Limitations for Unicode

Briefly speaking, Unicode is another committee-made bastard. As of now, there's no other numbered list of all printable characters known to the mankind, so we use it in this role. However, it is no reason to let commitee-made nonsense slip into our software, hence there are some certain limits.

No 'utf8 everywhere' assumption

The very principle of code representation used in utf8 might be not too bad (although, let's admit it, leaving the room for overlongs was weird, at the very least). Unfortunately, the term 'utf8' means not only the principle, but also the fact the numerical codes being represented are Unicode code points. Unicode itself, let's repeat it, is a commitee-made bastard, so we deliberately don't accept it as the only possible option.

Yes, we know about the so-called 'Utf8 everywhere manifesto'. And we disagree.

Other ASCII extensions must gain no less support than utf8

If you don't want to bother with different character encodings, you are at your right, but once your program only supports a single character encoding, that encoding must be ASCII (or US-ASCII, if you like). If you decide to provide some targeted support for utf8, then you must support other ASCII extensions as well, such as latin1, koi8-r and the like.

It is hard to have recoding tables for each and every encoding that ever was in use in history, so this is not necessary. What is obligatory is to support at least some (two? three?) such encodings and provide a clear way to add more of them.

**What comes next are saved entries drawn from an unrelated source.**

Simulation summary

## Sr8Ru3N8 (No. 12)
DFT-r2SCAN results
average QTAIM charge of Sr: 1.43 e
average QTAIM charge of Ru: 0.26 e
average QTAIM charge of N: -1.53 e

## CaY4Si3O13 (No. 173)
DFT-r2SCAN results
hole effective mass along the c axis: 1.1 mₑ

## Gd4Zr3O12 (P-1)
r2SCAN shifted to the HSE06 gap results
refractive index for 589 nm light polarised at an angle of 51° to the b-axis: 2.04
589 nm refractive index along an indicatrix axis inclined at 40° to a: 2.07
refractive index for 589 nm light polarised at an angle of 40° to the b-axis: 2.08

## Ni5RuZn6 (Cmmm)
DFT-r2SCAN results
occupation n_3d per Ni atom: 9.1
centroid of the occupied Ni 3d PDOS (E_F = 0): -1.73 eV
occupation n_4d per Ru atom: 8.0
centroid of the occupied Ru 4d PDOS (E_F = 0): -2.07 eV
occupation n_3d per Zn atom: 10
centroid of the occupied Zn 3d PDOS (E_F = 0): -7.31 eV

## BiGaO2S (No. 99)
r2SCAN shifted to the HSE06 gap results
refractive index perpendicular to the c axis at 589 nm: 2.65
refractive index n_c at 589 nm: 2.48

## ZnPtF6 (No. 163)
DFT-r2SCAN results
energy separation between the two highest valence bands: 0.00 eV

## LiSr2CeTe4 (No. 10)
r2SCAN+rVV10 results
theoretical bandgap: 0.8 eV

## Sr2GdBiO6 (P21/c)
DFT-r2SCAN results
electron effective mass for density of states calculations: 0.64 mₑ
effective conduction band density of states (300 K): 1.3e+19 cm^-3
CB1–CB2 separation within the CBM spin channel: 0.05 eV
effective mass of a hole (m*_h): 1.8 mₑ
m_h* (DOS): 3.3 mₑ
N_V (300 K): 1.5e+20 cm^-3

BTW, you can even omit the support for utf8 in preference for single-byte encodings, if you're brave enough. But it is strictly prohibited to support utf8 as the only encoding.

Basically you have the following options:

  1. Your program may be totally encoding-agnostic. Sometimes it works.
  2. You can take right the opposit decision and provide (and declare) support for different encodings. In this case there must be support for ASCII (well, US-ASCII) and at least one other single-byte encoding, such as latin1 or koi8r, and there must be a clear and easy way to add to your program the support for other encodings as well, such as adding more encoding conversion tables. Support for utf8 is useful and even encouraged but remains optional. It is also okay to assume all used encodings are ASCII extensions, meaning that you're not obliged to support things like EBCDIC or ELOT-927, although this is not prohibited either.
  3. Your program may be ASCII only, deliberately refusing to consider all bytes greater than 127 to be codes of characters.
  4. Finally, you can stay encoding-agnostic in all aspects but one: whether utf8 multibyte approach is in effect or not. For example, you can have a global (or not global) flag which affects functions such as string length computation, e.g., when the flag is false, every byte is considered a code of a separate character, but when it is true, all bytes from the range 0x800xBF are taken to be a part of a symbol representation started earlier.

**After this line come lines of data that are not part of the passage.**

Compound & Symmetry & Functional & Remark & Highest Γ-point phonon frequency [cm-1] \\
\hline
monoclinic Pb$_{4}$Cd$_{2}$S$_{3}$Se$_{3}$ & C2/m & DFT-PBEsol & without LO-TO splitting & 212 \\
rhombohedral SrAg$_{2}$Zn & R3m & DFT-PBEsol & without LO-TO splitting & 173 \\
tetragonal Sc$_{4}$RuAg$_{3}$ & P4/mmm & PET-MAD-S 1.6 (machine-learned potential) & without LO-TO splitting & 282 \\
monoclinic Y$_{2}$CuAl$_{3}$ & Cm & DFT-PBEsol & without LO-TO splitting & 354 \\
Ir4Rh4Ni & I4/mmm & PET-OMat-S (machine-learned potential) & without LO-TO splitting & 220 \\
tetragonal KLaNb$_{2}$O$_{6}$ & I$\bar{4}$2m & MACE-MPA-0 (machine-learned potential) & without LO-TO splitting & 632 \\
orthorhombic Au$_{3}$AgSn$_{2}$ & Cmcm & PET-MAD-S 1.6 (machine-learned potential) & without LO-TO splitting & 172 \\
orthorhombic SrMg$_{5}$In$_{2}$ & Immm & PET-OMat-S (machine-learned potential) & doubtful: it relaxed to a cell whose proportions differ from the given one's by over 8%; without LO-TO splitting & 253 \\
Co2PdNi & P-6m2 & PET-OMat-S (machine-learned potential) & without LO-TO splitting & 290 \\
rhombohedral MgHg$_{2}$ZnTe$_{4}$ & R3m & DFT-PBEsol & without LO-TO splitting & 258 \\
rhombohedral Mo$_{6}$Cr$_{7}$ & R$\bar{3}$m & DFT-PBEsol & without LO-TO splitting & 399 \\
tetragonal Ta$_{4}$Pt & I4/m & PET-OMAD-S (machine-learned potential) & without LO-TO splitting & 186 \\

Whatever choice you pick, be sure not to get affected by the so-called 'locale settings', as locales are prohibited on their own.

No byte-order mark (BOM) in utf8

BOM is a nonsense for utf8 as utf8 doesn't depend on byte order in any way. Hence it is prohibited to emit BOM as a part of utf8 text, and your program should (although not required to) produce a warning message if BOM is encountered in utf8 input.

No unicode-based encodings other than utf8

Multibyte character encodings other than utf8, such as UCS-4, UTF-16, UTF-32 and their variants, well, don't exist. Period.

No support for Unicode diacritical marks

All the code points from the so-called Combining Diacritical Marks Unicode block must either be ignored, or displayed and/or otherwise handled as completely separate characters, or even produce an error. Your program must not even try to handle them according to what damn Unicode demands.

Don't waste your time trying to comply to what all these irresponsible committees voted for. For all real-world combinations of a “main” glyph with a diacritical mark, separate code points exist.

Generally, no combining of several codes into a single glyph

Besides the diacritical marks, the irresponsible commitee invented (and will perhaps invent in future) other codepoints that, to their opinion, must act as modifiers, effectively meaning that sometimes sequences of more than one code are to be combined in a single glyph. One example of such nonsense is the codepoints named VS-1—VS-256.

This ruins the only useful property of Unicode, which initially was that each and every possible symbol may have its own code.

No 'standard-compliant' handling of such code points must ever be provided. At your option, your program should either display all these modifiers as separate codes for which you don't have a glyph (the preferred solution), or ignore them (not perfect but still acceptable).

Unicode emoji no more

These must either be ignored, or filtered off, or rejected, or otherwise refused. All this crap is far beyond all possible limits.

As a special rule, no glyph may contain any information regarding colors, but this is not the only reason to get rid of unicode emoji.